🤖 AI Summary
This work proposes FITMM, a novel framework that addresses the limitations of existing spatial-domain approaches to multimodal recommendation, which often neglect frequency-domain structures and suffer from modality misalignment and redundancy. FITMM is the first to introduce the information bottleneck principle into frequency-domain multimodal recommendation. It constructs item representations via graph augmentation and performs orthogonal decomposition of each modality in the frequency domain to yield lightweight intra-band components. A task-adaptive gating mechanism fuses band-specific information, while intra-band independent modeling and cross-modal spectral consistency constraints enable adaptive band selection and redundancy suppression. Extensive experiments on three real-world datasets demonstrate that FITMM significantly outperforms state-of-the-art baselines, validating the effectiveness and generalizability of frequency-domain modeling for multimodal recommendation.
📝 Abstract
Multimodal recommendation aims to enhance user preference modeling by leveraging rich item content such as images and text.

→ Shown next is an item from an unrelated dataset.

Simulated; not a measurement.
{"material": "amorphous SiO₂/largely crystalline HfO₂ with an oxide layer of 75% Ti and 25% V", "family": "dipole layers between amorphous silica and largely crystalline hafnia", "design": {"dopant": "V", "codopant": "Ti", "share": 75}, "added_cations_1e14_per_cm2": {"Ti": 5.44, "V": 1.81}, "method": "Learned potentials made this structure. NEP89 quenched the two films, and PET-MAD relaxed them, and then, with every mass set to 25 u, melted the middle of the stack at 5000 K, held it at 3200 K for 4.5 ps, cooled it to 1400 K in 9 ps and then to 100 K, and relaxed it. r²SCAN at 500 eV (PAW, Γ point, dipole correction) then relaxed it for up to 12 steps, towards 0.12 eV/Å. Atoms tagged 0 stayed where the potentials put them, and those tagged 2 moved as one body. The undoped stacks' and crystalline oxides' values were calculated beforehand in the DFT code, with the same PAW files. A threshold shift is the vacuum step of a blank, which is the same stack with a layer of HfO₂, less this stack's.", "check_against_measurements": "This method missed its check: for six elements, differences between mean shifts were 0.32 V off, where 0.25 was allowed and predicting no change gives 0.44. That supports a large change's direction, and not its size. The other quantities are unchecked. Measured with Ti alone, in other stacks: about +0.25 V for 1 nm of its oxide (Maeng et al., Applied Physics Letters 96, 082905, 2010). No measured shift was compared for V.", "limits": "There is no silicon channel, gate metal or fixed charge, and the layer was put at the interface by hand. The potentials have no explicit long-range electrostatics. PET-MAD's energies favour large dipoles more than r²SCAN's do, so it probably exaggerates differences between layers. The slab's free faces can set its gap. The melt's height is fixed by an assumed volume for each oxide, which the added thickness mostly repeats.", "note": "This is one small glass. Its step scatters from glass to glass by 0.6 to 1.2 V, depending on the layer, so only the mean of many is a prediction. A state's shares are as the DFT code divides it among the atoms, and another division would give other shares.", "zero_of_the_shifts": "The blank only adds HfO₂ to HfO₂, which should shift nothing, yet its vacuum step lies 0.26 ± 0.05 V from that of the stack with no layer, for an unknown cause. So the zero of these shifts is unsure by about that much, and those from the blank were mostly more negative than the measured ones. This layer's mean shift is negative from the blank and positive from the stack with no layer, so the calculation doesn't show which way it moves a threshold.", "threshold_shift_of_all_cells_V": {"mean": -0.18, "standard_error": 0.066, "cells": 126, "mean_from_the_stack_with_no_layer": 0.095}, "r2SCAN": {"vacuum_step_hafnia_less_silica_eV": -1.237, "slab_gap_eV": 2.563, "highest_filled_state_shares": {"Si": 0.0, "O": 0.95, "Hf": 0.05, "Ti": 0.0, "V": 0.0}, "lowest_empty_state_shares": {"Si": 0.0, "O": 0.22, "Hf": 0.02, "Ti": 0.06, "V": 0.71}, "threshold_shift_V": -0.695, "largest_force_left_eV_per_angstrom": 0.482, "dopants": {"Ti": {"effective_coordination_number": 4.08, "oxygen_bond_angstrom": 1.843, "share_of_its_oxygens_on_Si": 0.42, "share_of_its_oxygens_on_Hf": 0.46}, "V": {"effective_coordination_number": 4.27, "oxygen_bond_angstrom": 1.754, "share_of_its_oxygens_on_Si": 0.11, "share_of_its_oxygens_on_Hf": 0.67}}, "Si_O_Si_bridges": 42, "oxygens_on_one_Si": 13, "O_O_bonds": 0}, "structure_from_the_learned_potentials": {"cell_angstrom": [10.5, 10.5, 29.0], "elements": "Si O O O O Si Si O O O Si O Si O O Si Si O Si Si O O O O O O O Si O O Si O O O O O O O Si O Si Si O O Si O Si O O O O Si O O O O Si O O O Si O O Si O O Si O O Si Si Si O Hf Hf O O O O O O O O Hf O Hf O O O O O Hf O Hf O Hf O O O O O Hf Hf O O Hf Hf O O O O O Hf Hf O O O O Hf Hf O O O O Hf Hf O O O O Hf Hf O O Hf Hf O Hf Hf O O O Hf O O O O O O Ti O O O O O O O Ti V O O O Ti V O Ti O Ti Ti", "tags": "0000010110110111001010101011001011000011011001010110110111100001101001002212221211111122212121211221211122121112221111221221121112222221122122111111111111111111111111111", "positions_angstrom": [[2.89, 8.423, 5.726], [7.888, 6.806, 6.074], [8.286, 2.009, 7.052], [9.665, 8.575, 5.578], [4.387, 8.602, 5.151], [4.089, 10.253, 16.791], [6.776, 9.222, 8.608], [4.248, 3.774, 9.503], [2.23, 5.904, 13.034], [8.072, 8.752, 7.744], [0.327, 8.581, 10.646], [9.737, 7.514, 10.074], [1.938, 3.24, 6.793], [7.291, 0.0, 9.446], [2.001, 4.855, 18.167], [9.338, 5.947, 9.791], [1.843, 8.073, 8.267], [3.144, 2.26, 6.314], [5.073, 8.591, 11.223], [1.388, 6.0, 6.268], [6.036, 2.079, 10.388], [4.971, 0.527, 5.561], [3.089, 1.712, 10.5], [1.742, 9.541, 5.369], [3.837, 7.517, 11.282], [8.966, 5.626, 8.262], [0.096, 4.959, 10.061], [2.307, 10.183, 14.311], [0.643, 9.047, 7.726], [0.4, 2.81, 6.489], [10.097, 1.166, 10.126], [2.182, 4.626, 6.03], [4.701, 1.738, 12.728], [7.001, 4.563, 15.864], [7.006, 9.18, 5.316], [5.868, 2.868, 6.005], [1.496, 6.551, 7.799], [10.315, 5.756, 5.97], [3.671, 0.875, 11.793], [6.036, 8.39, 9.88], [8.16, 8.385, 6.149], [7.237, 1.048, 10.664], [5.278, 8.81, 20.082], [10.125, 0.452, 6.098], [8.85, 5.644, 6.639], [0.555, 2.292, 10.763], [0.329, 9.528, 6.188], [1.75, 8.337, 9.836], [4.987, 1.571, 8.065], [8.67, 1.764, 10.567], [4.377, 10.081, 11.131], [9.874, 1.693, 7.07], [10.332, 10.128, 10.58], [6.999, 0.664, 12.214], [2.157, 7.042, 5.291], [8.768, 9.744, 15.889], [6.308, 1.889, 13.111], [2.168, 4.025, 11.17], [8.154, 5.467, 10.786], [5.635, 9.435, 7.481], [4.702, 1.822, 6.472], [6.578, 3.609, 8.367], [3.113, 8.473, 7.343], [0.507, 3.872, 11.17], [8.276, 7.009, 16.596], [1.97, 3.516, 8.378], [2.772, 3.2, 9.841], [10.328, 1.296, 8.555], [8.047, 4.34, 6.175], [5.433, 2.767, 9.091], [7.188, 3.207, 6.897], [5.518, 9.542, 5.867], [3.545, 2.163, 22.022], [0.044, 0.692, 23.415], [1.099, 4.318, 16.412], [7.04, 2.162, 22.026], [5.29, 4.65, 23.791], [5.295, 7.091, 23.842], [5.382, 3.74, 20.151], [5.296, 9.899, 23.788], [8.813, 6.058, 19.532], [3.38, 0.186, 15.4], [1.871, 6.085, 20.398], [3.446, 0.446, 19.928], [7.358, 0.976, 17.949], [0.166, 4.866, 19.627], [0.041, 4.69, 21.834], [0.039, 7.414, 22.029], [0.05, 9.941, 21.83], [4.626, 3.854, 14.272], [1.797, 9.896, 23.786], [8.908, 7.709, 18.303], [3.542, 4.691, 21.836], [3.349, 4.203, 19.492], [0.042, 2.165, 22.028], [7.174, 4.854, 19.739], [1.662, 8.714, 20.063], [3.543, 7.411, 22.032], [8.79, 4.65, 23.79], [5.549, 0.938, 19.877], [7.047, 7.409, 22.023], [5.033, 4.928, 15.845], [5.575, 2.336, 18.353], [3.194, 10.203, 18.119], [1.797, 1.838, 23.838], [3.545, 0.692, 23.413], [2.758, 4.152, 13.874], [8.789, 7.094, 23.849], [2.994, 8.664, 13.979], [10.096, 5.18, 15.555], [10.217, 3.814, 17.924], [3.549, 9.936, 21.831], [7.043, 5.944, 23.419], [8.791, 3.28, 22.317], [3.494, 7.182, 18.525], [0.809, 8.223, 12.144], [2.462, 0.473, 12.87], [0.143, 1.058, 17.987], [7.042, 0.694, 23.417], [8.792, 8.53, 22.314], [4.614, 4.041, 17.604], [1.79, 4.646, 23.79], [8.797, 9.903, 23.782], [1.632, 3.518, 20.273], [8.978, 2.274, 18.4], [1.792, 8.527, 22.314], [5.247, 0.904, 16.87], [1.613, 0.841, 20.299], [4.67, 8.734, 16.686], [5.29, 1.843, 23.844], [5.292, 3.282, 22.317], [5.296, 8.528, 22.315], [1.786, 7.088, 23.844], [7.043, 9.94, 21.833], [0.038, 5.942, 23.42], [7.169, 10.191, 19.712], [1.554, 3.047, 14.943], [1.793, 3.28, 22.314], [3.54, 5.942, 23.422], [3.573, 2.262, 19.019], [8.791, 1.842, 23.844], [7.044, 4.687, 21.835], [0.089, 10.271, 19.683], [7.26, 3.495, 18.283], [5.389, 6.76, 15.069], [10.072, 4.077, 12.454], [10.198, 9.257, 17.839], [0.406, 6.806, 18.392], [9.089, 1.563, 16.219], [2.475, 7.528, 12.505], [8.943, 3.57, 20.168], [6.719, 1.66, 14.659], [8.88, 0.888, 19.938], [6.077, 6.315, 18.835], [8.86, 8.825, 20.148], [2.824, 5.197, 15.571], [8.09, 5.866, 13.607], [8.352, 5.659, 15.439], [1.918, 7.223, 19.182], [5.659, 8.454, 12.742], [7.024, 3.287, 12.662], [7.062, 8.788, 18.242], [5.331, 7.9, 18.496], [10.106, 0.107, 16.404], [0.861, 10.298, 15.078], [7.184, 0.495, 15.966], [6.43, 9.595, 15.1], [5.183, 8.416, 14.561], [8.255, 4.61, 12.398]]}, "structure_after_r2SCAN": {"cell_angstrom": [10.5, 10.5, 29.0], "elements": "Si O O O O Si Si O O O Si O Si O O Si Si O Si Si O O O O O O O Si O O Si O O O O O O O Si O Si Si O O Si O Si O O O O Si O O O O Si O O O Si O O Si O O Si O O Si Si Si O Hf Hf O O O O O O O O Hf O Hf O O O O O Hf O Hf O Hf O O O O O Hf Hf O O Hf Hf O O O O O Hf Hf O O O O Hf Hf O O O O Hf Hf O O O O Hf Hf O O Hf Hf O Hf Hf O O O Hf O O O O O O Ti O O O O O O O Ti V O O O Ti V O Ti O Ti Ti", "tags": "0000010110110111001010101011001011000011011001010110110111100001101001002212221211111122212121211221211122121112221111221221121112222221122122111111111111111111111111111", "positions_angstrom": [[2.89, 8.423, 5.726], [7.888, 6.806, 6.074], [8.286, 2.009, 7.052], [9.665, 8.575, 5.578], [4.387, 8.602, 5.151], [4.536, 10.273, 16.493], [6.776, 9.222, 8.608], [4.259, 3.779, 9.492], [2.75, 5.68, 12.889], [8.072, 8.752, 7.744], [0.448, 8.518, 10.682], [9.881, 7.471, 10.037], [1.938, 3.24, 6.793], [7.223, -0.031, 9.536], [2.588, 4.879, 17.8], [9.444, 5.926, 9.758], [1.843, 8.073, 8.267], [3.144, 2.26, 6.314], [5.208, 8.563, 11.119], [1.388, 6.0, 6.268], [6.052, 2.107, 10.363], [4.971, 0.527, 5.561], [3.121, 1.609, 10.303], [1.742, 9.541, 5.369], [3.93, 7.56, 11.191], [8.966, 5.626, 8.262], [0.17, 4.888, 10.041], [2.695, 10.045, 14.105], [0.643, 9.047, 7.726], [0.4, 2.81, 6.489], [10.112, 1.081, 10.134], [2.182, 4.626, 6.03], [4.578, 1.982, 12.543], [7.658, 4.504, 15.507], [7.006, 9.18, 5.316], [5.868, 2.868, 6.005], [1.496, 6.551, 7.799], [10.315, 5.756, 5.97], [3.792, 0.849, 11.592], [6.111, 8.26, 9.782], [8.16, 8.385, 6.149], [7.193, 1.045, 10.757], [5.866, 8.807, 19.74], [10.125, 0.452, 6.098], [8.85, 5.644, 6.639], [0.582, 2.207, 10.764], [0.329, 9.528, 6.188], [1.843, 8.36, 9.822], [4.987, 1.571, 8.065], [8.693, 1.62, 10.654], [4.647, 10.114, 11.008], [9.874, 1.693, 7.07], [10.426, 10.058, 10.604], [6.827, 0.853, 12.31], [2.157, 7.042, 5.291], [9.208, 9.699, 15.709], [6.251, 2.239, 13.178], [2.228, 3.892, 11.159], [8.226, 5.515, 10.726], [5.635, 9.435, 7.481], [4.702, 1.822, 6.472], [6.578, 3.609, 8.367], [3.113, 8.473, 7.343], [0.558, 3.782, 11.158], [8.84, 6.961, 16.353], [1.97, 3.516, 8.378], [2.8, 3.144, 9.775], [10.328, 1.296, 8.555], [8.047, 4.34, 6.175], [5.442, 2.768, 9.077], [7.188, 3.207, 6.897], [5.518, 9.542, 5.867], [4.131, 2.192, 21.679], [0.63, 0.721, 23.072], [1.711, 4.302, 16.036], [7.626, 2.191, 21.684], [5.875, 4.679, 23.449], [5.881, 7.12, 23.5], [5.962, 3.763, 19.825], [5.882, 9.928, 23.445], [9.409, 6.071, 19.208], [3.856, 0.146, 15.063], [2.444, 6.096, 20.05], [3.987, 0.499, 19.608], [7.848, 0.997, 17.672], [0.752, 4.871, 19.267], [0.627, 4.719, 21.492], [0.625, 7.443, 21.687], [0.635, 9.97, 21.488], [5.328, 3.52, 14.118], [2.383, 9.925, 23.443], [9.487, 7.725, 18.015], [4.128, 4.72, 21.493], [3.925, 4.252, 19.151], [0.628, 2.194, 21.686], [7.768, 4.865, 19.409], [2.246, 8.729, 19.726], [4.128, 7.44, 21.689], [9.376, 4.679, 23.448], [6.097, 0.95, 19.61], [7.633, 7.438, 21.681], [5.668, 4.856, 15.596], [6.136, 2.342, 18.087], [3.644, 10.214, 17.818], [2.382, 1.867, 23.495], [4.131, 0.721, 23.07], [3.4, 3.852, 13.502], [9.374, 7.123, 23.507], [3.259, 8.502, 13.875], [10.797, 5.3, 15.206], [10.805, 3.817, 17.54], [4.134, 9.965, 21.488], [7.629, 5.973, 23.076], [9.377, 3.309, 21.974], [4.09, 7.147, 18.212], [0.948, 8.034, 12.139], [2.671, 0.27, 12.642], [0.672, 1.07, 17.638], [7.627, 0.723, 23.075], [9.378, 8.559, 21.972], [5.233, 4.079, 17.327], [2.376, 4.675, 23.448], [9.382, 9.932, 23.44], [2.217, 3.554, 19.922], [9.526, 2.3, 18.038], [2.378, 8.556, 21.972], [5.7, 0.887, 16.643], [2.163, 0.887, 19.984], [5.148, 8.761, 16.4], [5.876, 1.872, 23.502], [5.877, 3.311, 21.974], [5.881, 8.557, 21.973], [2.372, 7.118, 23.501], [7.629, 9.969, 21.491], [0.624, 5.971, 23.077], [7.72, 10.212, 19.388], [2.052, 2.973, 14.548], [2.379, 3.309, 21.972], [4.125, 5.971, 23.079], [4.133, 2.297, 18.694], [9.376, 1.872, 23.501], [7.63, 4.716, 21.493], [0.654, 10.316, 19.365], [7.823, 3.508, 17.958], [5.964, 6.733, 14.994], [10.142, 4.033, 12.434], [10.799, 9.248, 17.544], [0.994, 6.836, 18.053], [9.525, 1.539, 15.923], [2.662, 7.369, 12.463], [9.537, 3.593, 19.813], [7.046, 1.761, 14.587], [9.436, 0.913, 19.592], [6.678, 6.323, 18.505], [9.424, 8.854, 19.82], [3.555, 4.951, 15.21], [8.495, 6.085, 13.447], [8.993, 5.666, 15.165], [2.504, 7.244, 18.842], [5.902, 8.382, 12.571], [7.15, 3.422, 12.459], [7.624, 8.801, 17.907], [5.923, 7.902, 18.159], [10.573, 0.042, 16.16], [1.284, 10.2, 14.884], [7.672, 0.543, 15.716], [6.929, 9.606, 14.808], [5.707, 8.387, 14.424], [8.402, 4.709, 12.325]]}, "run_times": ["melt and quench of 2 cells with the learned potential PET-MAD, 64 runs (169 atoms): 1,965 to 6,290 s each on 4 vCPUs (AMD EPYC, Intel Xeon).", "r²SCAN relaxation, 128 runs (169 atoms): 113 to 1,026 s each on 16 vCPUs (AMD EPYC, Intel Xeon).", "HSE06 single point, 4 runs (169 atoms): 698 to 1,092 s each on 16 vCPUs (AMD EPYC, Intel Xeon)."]}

Yet dominant systems fuse modalities in the spatial domain, obscuring the frequency structure of signals and amplifying misalignment and redundancy. We adopt a spectral information-theoretic view and show that, under an orthogonal transform that approximately block-diagonalizes bandwise covariances, the Gaussian Information Bottleneck objective decouples across frequency bands, providing a principled basis for separate-then-fuse paradigm. Building on this foundation, we propose FITMM, a Frequency-aware Information-Theoretic framework for multimodal recommendation. FITMM constructs graph-enhanced item representations, performs modality-wise spectral decomposition to obtain orthogonal bands, and forms lightweight within-band multimodal components. A residual, task-adaptive gate aggregates bands into the final representation. To control redundancy and improve generalization, we regularize training with a frequency-domain IB term that allocates capacity across bands (Wiener-like shrinkage with shut-off of weak bands). We further introduce a cross-modal spectral consistency loss that aligns modalities within each band. The model is jointly optimized with the standard recommendation loss. Extensive experiments on three real-world datasets demonstrate that FITMM consistently and significantly outperforms advanced baselines.